In 1987, illegal development and unchecked sprawl had become such a problem that the government launched an audit report on abuses under the Small House Policy. Regular news investigations - including one published on April 27 by China Daily - tell of villagers who must pay bribes to village leaders before they can build their houses.
According to data from the Development Bureau, around 36,000 small houses have been built since the policy was introduced, a number that grows by nearly 1,000 every year. Since the placement of houses within village boundaries is unregulated, new home construction often causes environmental destruction. Some of the negative environmental effects include "village encroachment on fung shui woodlands, loss of wetland habitat within or around villages, pollution of rivers and streams, dumping of construction waste and building of illegal roads," says Hopkinson.
But many are willing to overlook the damage caused by village houses for one reason: money. Government tax documents suggest that it costs around HK$1.5 million to build a small house; if sold as a single unit, they can fetch more than HK$8 million in many areas - and often more than HK$20 million in popular areas with sea views, according to property brokers in Sai Kung. With those kinds of profits, many villagers simply flip their houses as soon as they are built, a trend documented in the government's 1987 audit and a follow-up report in 2002. Houses are often built to luxurious standards, sometimes with illegal additions like swimming pools, according to ombudsman Lai's recent report.
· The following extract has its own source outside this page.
Calculated properties

Calculations on ferroelectric NaNO2 with BEEF-vdW yield a V/N of 14.1 A^3/atom. In the lab, it shows a volume of 13.00 Å³/atom (30 K, diffraction). Calculations on Cs2Ba3(P2O7)2 in P2_12_12_1 with LAK yield a V/N of 17.9 A^3/atom. Experiment gives it a volume of 17.60 Å³/atom (296 K, diffraction). With r2SCAN+rVV10 with independent particles and HSE06's gap, we obtain for In2Te3 in Imm2 (on the r2SCAN+rVV10 structure) (remark: at long wavelengths) a n of 3.01 and a birefringence magnitude of 0.125. Calculations on Heusler Ni2TaAl with AM05 yield a formation energy of -0.47 eV atom⁻¹. With optB88-vdW, we obtain for wurtzite BeO in P6_3mc a cell length a of 2.706 Å and a c lattice constant of 4.398 Å. When it is measured, a = 2.699, c = 4.401 Å (hexagonal). With PBE, we obtain for hexagonal WC in P-6m2 a V/N of 10.5 A^3/atom. Experiment gives it a volume of 10.38 Å³/atom (diffraction). Calculations on rock-salt CrN in Fm-3m with revPBE (remark: the same as without the splitting, since it is a metal in revPBE) yield a NAC-corrected ω_max at Γ of 510 cm⁻¹. Calculations on LiIO3 in P6_3 with r2SCANh yield a static k value of 7.3. As measured, it has a static permittivity of 6.6 (for longitudinal-wave transducer element). Calculations on ScOs2 in P6_3/mmc with MS2 yield a cell length a of 5.165 Å and a c lattice constant of 8.462 Å. As measured, ScOs2 (P63/mmc) has a = 5.179, c = 8.484 Å (hexagonal Laves C14, MgZn2-type, 300 K, powder XRD). Calculations on orthorhombic Sb2Se3 (geometry optimized at the r²SCAN+rVV10 level) with G0W0 from r2SCAN, plus r2SCAN's shift by spin-orbit coupling yield a theoretical lowest direct bandgap of 1.39 eV. Measurements on Sb2Se3 (Pnma) find a smallest direct gap of 1.17 eV (orthorhombic, 298 K). Calculations on LiNO3 in R-3c with r2SCAN+D4 yield a theoretical lowest direct bandgap of 4.04 eV. Calculations on cubic Cu3N with r2SCAN+D4 yield a cell length a of 3.774 Å. When it is measured, a = 3.819 Å (anti-ReO3 type, 300 K). With r²SCAN, we obtain for LiLuF4 in I41/a a cell length a of 5.110 Å and a c lattice constant of 10.509 Å. Experiment gives it a = 5.123, c = 10.52 Å (single crystal). Calculations on KY(TeO3)2 in Pnma with HSE06 yield a cell length a of 13.717 Å and a c lattice constant of 8.868 Å. Experiment gives it a = 13.563, b = 5.991, c = 8.56 Å (298 K, diffraction, on the paper's own axes). Calculations on LaAu in Pnma with PET-OMATPES (a learned potential that was trained on r2SCAN), at its own relaxed structure and not DFT's yield a formation energy of -0.92 eV atom⁻¹. With HSE06, we obtain for ZnB12O14(OH)10 in P2_1/c a theoretical VBM–CBM gap of 7.88 eV.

Despite well-documented instances of illegal construction, corruption and speculative development, however, nothing has been done to reform the Small House Policy. In its 2003 report, Civic Exchange explored several options, including a freeze on village boundaries, banning the resale of small houses to non-villagers, reducing the size of small houses, introducing high-rise village development, creating centralized, master-planned hubs of small house development and repealing the policy outright.
But first, says Hopkinson, there needs to be an open public discussion on how to reform the policy.
"Our recommendations then are just as relevant now," she says.
"Develop an inclusive and public process for key stakeholders to review the policy, see whether the original (policy) objectives are still valid, decide what the objectives for villages should be and what options can best meet those objectives. This should not be a closed discussion between government and the Heung Yee Kuk, who have obvious vested interests in maintaining the policy. This is an issue of relevance to all Hong Kong people."
That is easier said than done. The Heung Yee Kuk maintains a seat on the government's Executive Council, which gives it hefty political leverage, and it has so far resisted any change to the policy. For the time being, the government has promised only to undertake an open-ended review of the policy.
"Any major change would entail complex legal, land use and planning issues which require careful examination," says a spokesperson for the Development Bureau.
Critics of the policy are doubtful that there will be any significant change in the near future.
"In the current climate, there's zero chance of that happening," says Roger Nissim.
"When the panic comes because all the land is used up, what is going to happen?"
The land has already run out in Tai Po Tsai. Hemmed in by the University of Hong Kong and private residential development on three sides, it has little room left to expand, and the wait for a small house application to be approved can drag on for decades.
Sam Wan left Tai Po Tsai in the 1990s. He now lives in Canada and he rents out part of his village house to an expatriate family. Though his two sons are now eligible to apply for a small house, he is wary of the situation the Small House Policy has created.
"There's so many descendants, the policy has become impractical," he says.
"Maybe the next government will do something concrete about it. It's now quite a mess."